Some are good, some are not, and most are human. Not many give briefs; some do not understand advertising. The clients might be marketing or sales savvy but not many realise advertising is a different ball game altogether. Most of the time, they don’t trust that the agencies do know what they are doing! Then we should all play a part in helping to educate them. Most clients are willing to learn if you genuinely have their interests at heart. Which means understanding that they have responsibilities and accountability too – they want to sell their products and services – and if the creatives do not seem to do that, well, their jobs are at stake, not yours.
(04) Poor briefs and strategy
I find that the best creatives come from briefs and strategies that are a result of a team effort between client, creative and account servicing. However, that teamwork is often missing. Instead the responsibility and onus frequently falls on account servicing, who have to dig around in the dark since the client won’t release marketing or sale objectives because they consider them confidential; and/or the creative people think it is not their role to help play a part in crafting the brief or strategy.
(05) Creative insecurities
Many take it as a personal criticism and attack on their ego if account servicing even so much as offer an opinion on the creative that they have produced.

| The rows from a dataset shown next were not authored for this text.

Calculated properties

Sc2Co2NiCuIn2 (space group P-4m2) by r²SCAN -> elastic shear modulus 67 GPa, tensile modulus 168 GPa
Ir4CuIn4 (space group Imm2) by r²SCAN -> elastic shear modulus 45 GPa, tensile modulus 123 GPa
Al2SiO5 (space group C2/c) by r²SCAN -> elastic shear modulus 111 GPa, tensile modulus 278 GPa [experiment: Al2SiO5 (sillimanite, Pnma): shear modulus 95.1 GPa (single crystal, Voigt average from single-crystal constants, Brillouin scattering), Young's modulus 235.9 GPa]
Mn6CoIr2 (space group C2/m) by r²SCAN -> elastic shear modulus 81 GPa, tensile modulus 205 GPa
WMo2N6 (space group P-62m) by r²SCAN -> elastic shear modulus 225 GPa, tensile modulus 559 GPa
LiPbNdIrO6 (space group P21) by r²SCAN -> elastic shear modulus 44 GPa, tensile modulus 115 GPa
Ni2ScRuO6 (space group R3) by r2SCAN+U -> elastic shear modulus 87 GPa, tensile modulus 228 GPa
nickel metaborate (space group C2/c) by r2SCAN+U -> elastic shear modulus 124.9 GPa, tensile modulus 313 GPa
K2ZnSn (space group P63/mmc) by r2SCAN+rVV10 -> elastic shear modulus 12 GPa, tensile modulus 28 GPa
MnTcO3 (space group Pnma) by r²SCAN -> elastic shear modulus 82 GPa, tensile modulus 216 GPa
manganese ferrite (space group P3m1) by r2SCAN+U -> elastic shear modulus 40 GPa, tensile modulus 107 GPa
TiIrZn (space group P-3m1) by r²SCAN -> elastic shear modulus 60 GPa, tensile modulus 164 GPa
Fe3VO6 (space group Ibca) by r2SCAN+U -> elastic shear modulus 83 GPa, tensile modulus 219 GPa
ZnSnSb2 (space group R3m) by r2SCAN+rVV10 -> elastic shear modulus 24 GPa, tensile modulus 61 GPa
Ni16O15(OH)2 (space group P-1) by r2SCAN+U+rVV10 -> elastic shear modulus 92 GPa, tensile modulus 238 GPa
Co3RhPt2 (space group R32) by r²SCAN -> elastic shear modulus 102 GPa, tensile modulus 268 GPa
LaRh2Al5 (space group Immm) by r²SCAN -> elastic shear modulus 46 GPa, tensile modulus 119 GPa
Hf2CdB3 (space group R-3m) by r²SCAN -> elastic shear modulus 116 GPa, tensile modulus 282 GPa
Ti4Co8Sn3Si (space group I4/mmm) by r²SCAN -> elastic shear modulus 98 GPa, tensile modulus 249 GPa
BaYScZrO6 (space group R3) by r²SCAN -> elastic shear modulus 75 GPa, tensile modulus 193 GPa
Li2CoN (space group P-3m1) by r²SCAN -> elastic shear modulus 45 GPa, tensile modulus 112 GPa
Y3Fe4B4H2 (space group I4/mmm) by r²SCAN -> elastic shear modulus 70 GPa, tensile modulus 179 GPa
GdRuO4 (space group Pc) by r²SCAN -> elastic shear modulus 60 GPa, tensile modulus 160 GPa
BaMgZrTe4 (space group I-4) by r2SCAN+rVV10 -> elastic shear modulus 9 GPa, tensile modulus 24 GPa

All of us have a vested interest and even though our interests might differ; the underlying common goal is an ad that would be good – outstanding even – and effective and would sell whatever it is supposed to sell. Why can’t the creatives at least listen and then separate the chaff from the wheat before arrogantly denouncing that any or all comments from account servicing must be garbage since only they understand the client and what the brand needs?
The great balancing act between giving a client what they want and keeping them happy or losing the account to the other 20 agencies baying at their door. Very few agencies have the ability to be able to fire an unreasonable client and so give in to a client even when they might not be right. This always leads to a lot of tension and friction because the creative are frustrated in having to produce crap work, and then shift the blame to account servicing for not being able to control the client.
The ones who truly love advertising have passion for it and I, as well as most other account servicing people I know, are as proud as the creative people when an ad campaign comes out truly wonderful and satisfies the client as well. I find that these are frequently the ones where all parties work together to achieve a good brief and accept the strategy, where the client believes in it, where the creative are open-minded to feedback and inputs and where, ultimately, it is a team effort. I have had the privilege to work with clients and creative where this has happened in my 15 years in advertising and it has happened recently too. A few times even! So I guess there’s some hope after all!
And I haven’t even got started yet about the way clients treat account servicing people. Maybe, we should start a revolution of sorts… equal rights to long lunches, huge salaries, and treating the creative people the way they treat account servicing!